The user interface used by Alqaraawi et al.⁷² On top are shown examples of correct and incorrect classifications along with model scores and saliency maps.

Due to the difficulty of users to predict the output of a complex model like a CNN, other authors focused on simpler tasks with models that are easier to explain, such as decision sets,⁷³ decision trees, and logistic regression.⁷⁵ Some authors proposed using prototypes instead of saliency maps to explain CNN decisions to users and help them simulate the model.⁷⁴ Counterfactual frameworks have also been introduced,^75,76 where users are asked to predict the impact of a modification of the input on the output.

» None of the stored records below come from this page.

First-principles data

| Formula | Symmetry | System | Method | Remark | ²⁷Al quadrupolar coupling constant [MHz] | ∫(ρ↑ − ρ↓) dV over the atom's Voronoi cell [electrons] |
|---|---|---|---|---|---|---|
| θ-Al2O3 | C2/m | vacancy of Al, charge +1, spin 1, on the Al site with 4 O at a mean 1.77 Å, about C1 symmetry, nucleus: Al with 6 O at 1.84 to 2.00 Å, 1.89 Å from the atom with the most spin, mean of 2 alike | PBEsol on HSE06 geometries | the state is in doubt | 3.35 | -0.004 |
| wurtzite AlN | P63mc, no. 186 | aluminum on the nitrogen site, charge +3, spin 1/2, about C1 symmetry, nucleus: Al with 2 N at 2.00 to 2.08 Å and 4 Al at 2.31 to 2.61 Å, part of the defect and with the most spin | r2SCAN on HSE06 geometries | this charge is never the stable one | 15.8 | 0.350 |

1. Y3Pd12Ag [P4/mmm, no. 123]: PBEsol average DOS within approximately ±0.4 eV of the Fermi level 0.710 states/eV per atom
2. YMn6Sn6 [P6/mmm], Fe substituting for Mn, 1 in 18: v2-sregTM average DOS within approximately ±0.4 eV of the Fermi level 0.807 states/eV per atom, spin polarization ratio near the Fermi energy -30.42 %, total spin moment per cell 52.18 Bohr magnetons, largest local spin magnetic moment μ_spin 3.229 Bohr magnetons
3. Cu2In3Ga [P-4m2, no. 115], neutral indium-on-gallium antisite (In_Ga), periodic cell with 24 atoms: HSE06 average DOS within approximately ±0.4 eV of the Fermi level 0.266 states/eV per atom
4. CsCl-type CoSi [Pm-3m, no. 221], substitutional copper impurity at the silicon site (Cu_Si), 1/16 substitution: PBEsol average DOS within approximately ±0.4 eV of the Fermi level 0.622 states/eV per atom, spin polarization ratio near the Fermi energy -28.51 %, total spin moment per cell 8.775 Bohr magnetons, largest local spin magnetic moment μ_spin 0.599 Bohr magnetons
First-principles data

According to harmonic transition-state theory on rev-vdW-DF2, the reaction Ru(chd)(CO)3* → Ru(CO)3* + chd* on Ru(0001) precovered with 10.1 H per nm² (1.59 nm² cell, chd: 1,3-cyclohexadiene) (remark: this method missed its lab check on clean surfaces' barriers; the barrier may be too high, as the path starts above the reactants' lowest state; the search may have missed a lower arrangement of the layer; only an estimate, as no saddle converged; may be too fast, as any rise to the separated fragments isn't counted) has a decadic logarithm of the forward rate coefficient in s⁻¹ at 200 °C of -0.7, a decadic logarithm of the forward rate coefficient in s⁻¹ at 300 °C of 1.9, a decadic logarithm of the forward rate coefficient in s⁻¹ at 400 °C of 3.7 and a decadic logarithm of the reactive sticking coefficient at 300 °C in the absence of blocking by the layer of 0.0.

Another type of experimental protocol consists to ask users to predict the GT class using the model’s explanation^77–80 or to determine if the model prediction is correct or not.⁸¹ Note that the methodology in this line of work implies that the models should have a negligible error rate so the explanations highlight features that are relevant to solve the task. Another task that has been introduced is to ask users to identify features that are important for the model using explanations.^72,83 Finally, other authors have also asked users to identify the features used by the model^72,83 or to ask them to estimate model performance based on explanations.^77–80 Note that with these protocols, one can also use user accuracy to rank explanations.

3.2.2.

Direct evaluation

This type of evaluation asks questions that are directly about the explanations to the users. Samuel et al.⁶⁷ showed users a series of incorrect predictions illustrated by the input image, the GT class, and the predicted class along with explanation maps for both the GT and the predicted class. Users then have to rate the degree to which the saliency maps justify the misclassifications, using the Likert scale item provided below, as illustrated in Fig. 11. This degree of justification is then used as a score to rank explanations.

Fig. 11

The user interface used by Samuel et al.⁶⁷ The user must evaluate to what extent the saliency maps justify the classification errors using the scale provided below the images. (a) Original image, (b) true class, and (c) predicted class.

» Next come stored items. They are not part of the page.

DFT results

- CuPt-type In0.5Ga0.5As: r2SCAN+rVV10 density 5.49 g/cm³, energy above competing phases 34 meV/atom, cohesive energy 3.32 eV/atom
- LuPd2Cd (P4/mmm): DFT-r2SCAN density 11.33 g/cm³, cohesive energy 4.11 eV/atom, states at Fermi level 0.57 per eV per atom
- rhombohedral Pd3In2S2 (R-3m): DFT-r2SCAN density 7.67 g/cm³, energy above competing phases 66 meV/atom, cohesive energy 3.83 eV/atom, states at Fermi level 0.37 per eV per atom
- half-Heusler NbIrSn: DFT-r2SCAN density 11.24 g/cm³, energy above competing phases -241 meV/atom, cohesive energy 6.26 eV/atom
- ThIn2 (P6/mmm): DFT-PBE density 9.39 g/cm³, energy above competing phases 79 meV/atom, cohesive energy 3.92 eV/atom, states at Fermi level 0.59 per eV per atom
- SbPO4 (P21/m): r2SCAN+rVV10 density 4.46 g/cm³, cohesive energy 5.02 eV/atom [measured: density = 4.45 g/cm³ (X-ray density)]
- cubic Cs2PbCl6 (Fm-3m): r2SCAN+rVV10 density 4.10 g/cm³, energy above competing phases -67 meV/atom, cohesive energy 3.08 eV/atom
- hexagonal BaCo2In6Ga3 (P6/mmm): DFT-r2SCAN density 7.59 g/cm³, energy above competing phases 15 meV/atom, cohesive energy 3.15 eV/atom, states at Fermi level 0.18 per eV per atom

Another line of work consists in directly asking users about the quality of explanations.^70,71 Jeyakumar et al. let users select the method that they consider to offer a better explanation among various explanation methods (saliency maps, examples).⁷⁰ Note that contrary to the previous protocols, this method does not generate an absolute quality score for each explanation but an average user preference rate. Also, Mohseni et al. asked users to review and evaluate heat maps that highlighted the visual features used by the artificial intelligence (AI) to make its classification decision and were asked to rate the “quality” of the AI’s decision on a scale of 1 to 10.⁷¹ It is also possible to inquire users about less abstract properties of saliency maps. Other researchers let users choose which explanation map best highlights the object of interest.^12,54,67 As with Jeyakumar et al., this method does not generate a score but an average preference rate. Similarly, Samuel et al.⁶⁷ ask users to evaluate how consistently the saliency maps of an explanation method cover the parts of the object of interest. Finally, some experiments consist to ask users or experts to evaluate how discriminative the features highlighted by the saliency maps are.^68,69 These last two protocols use user quality estimations as scores to rank explanations.